Dershowitz, of course, sees the wider political implications:
This sequence of events – by hard-left students who originally protested my right to speak at Berkeley– confirmed what I’ve long believed: that there is very little difference between the Nazis of the hard right and the anti-Semites of the hard left. There is little doubt that this abhorrent caricature was a hard-left Neo-Nazi expression.
These anti-Semitic displays against me were in reaction to a speech in which I advocated a Palestinian state; an end to the occupation and opposition to Israeli settlement policies. Many on the hard-left refuse to acknowledge this sort of nuanced positioning. That is because their hostility towards Israel does not stem from any particular Israeli actions or policies. Even if Israel were to withdraw from the West Bank, destroy the security barrier, and recognize Hamas as a legitimate political organization, it would still not be enough. For these radicals, it is not about what Israel does; it is about what Israel is: the nation state of the Jewish people. To many on the hard left, Israel is an imperialistic, apartheid, genocidal, and colonialist enterprise that must be destroyed.
His last sentence shows that much of what masquerades as anti-Zionism is really anti-Semitism.
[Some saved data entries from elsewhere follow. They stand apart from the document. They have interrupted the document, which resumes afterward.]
Cd -6.227 5.09 6.595
S -6.356 -7.08 8.678
S -2.955 -4.852 8.676
S -2.682 -9.109 8.794
S 0.452 -7.073 8.822
S 3.851 -4.871 8.821
S -6.417 0.825 8.816
S -3.034 3.115 8.842
S 0.712 -10.904 8.882
S 4.037 -8.976 9.04
S 0.649 -2.866 9.023
S -2.803 -1.102 8.996
S -6.142 -2.932 9.061
S -9.45 -1.242 9.151
Zn -0.518 -9.046 9.605
Zn 2.876 -10.909 9.736
Zn -3.901 -10.83 9.733
Cd -7.403 -5.044 9.745
Cd -0.677 -4.964 9.706
Zn -3.914 -3.024 9.731
Cd -4.051 0.972 9.705
Cd -3.927 -7.07 9.812
Cd 2.776 -6.926 9.796
Zn -0.601 -1.032 9.786
Cd -7.342 2.976 9.829
Zn -7.307 -1.074 9.923
S -10.875 1.149 11.949
S -3.805 -10.97 12.048
S -0.454 -8.899 11.955
S -3.678 -2.786 11.99
S -10.782 -2.959 12.072
S -0.484 -0.837 12.082
S -7.866 -5.118 12.196
S -0.421 -4.979 12.228
S -7.072 -1.061 12.186
S -0.683 -13.027 12.282
Cd -4.265 -6.58 12.308
Cd -9.508 -0.833 12.708
Zn -6.609 -7.033 12.924
Zn -2.653 -4.793 12.88
Cd -2.859 -8.701 12.971
Cd -2.838 -0.723 13.01
Cd -5.527 -4.277 13.123
Cd -4.002 -6.992 15.052
S -2.754 -4.682 15.342
S -6.612 -7.08 15.36
Zn -3.956 -10.923 16.239
Cd -7.468 -4.91 16.23

Cd in place of one S atom (Cd17S31Zn16, charge +3, atomic moments summing to 0.5 μB), relaxed in r2SCAN+rVV10:
64
Lattice="-6.8315 -7.9525 6.4782 6.8315 -7.9525 6.4782 -6.8315 7.9525 6.4782" pbc="T T T"
Cd -1.063 1.011 1.632
S 0.671 -2.853 2.493
Zn -0.727 -1.408 3.468
S -3.845 -3.062 5.542
S -0.473 -0.888 5.626
S -3.958 -6.861 5.72
S 2.735 -6.863 5.775
S -0.643 -5.068 5.76
S -4.09 1.096 5.822
Zn 3.858 -4.96 6.399
Zn -2.844 -4.94 6.433
Cd -6.202 -2.955 6.425
Cd -6.219 4.912 6.435
Zn 0.506 -6.954 6.459
Cd 0.606 -3.015 6.518
Cd -2.842 -0.969 6.544
Zn -6.32 1.003 6.474
Zn -2.917 2.959 6.519
S 0.385 -7.058 8.773
S 3.891 -4.958 8.776
S -3.007 -4.849 8.751
S -6.371 0.893 8.783
S -2.99 3.094 8.828
S 4.082 -8.958 8.948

You can read more details about this episode, along with the reaction of various people, at The Washington Post. I can almost guarantee you won’t see anything about this at The Huffington Post (imagine what that odious site would have written had it been a Muslim speaker!) and I see nothing about it at the New York Times. There is, of course, plenty about it on right-wing sites like Breitbart and Fox News, which shows how this kind of anti-Semitism makes the Left look bad.
And it should. As Dershowitz said, “The silence from those on the Left is steeped in hypocrisy.”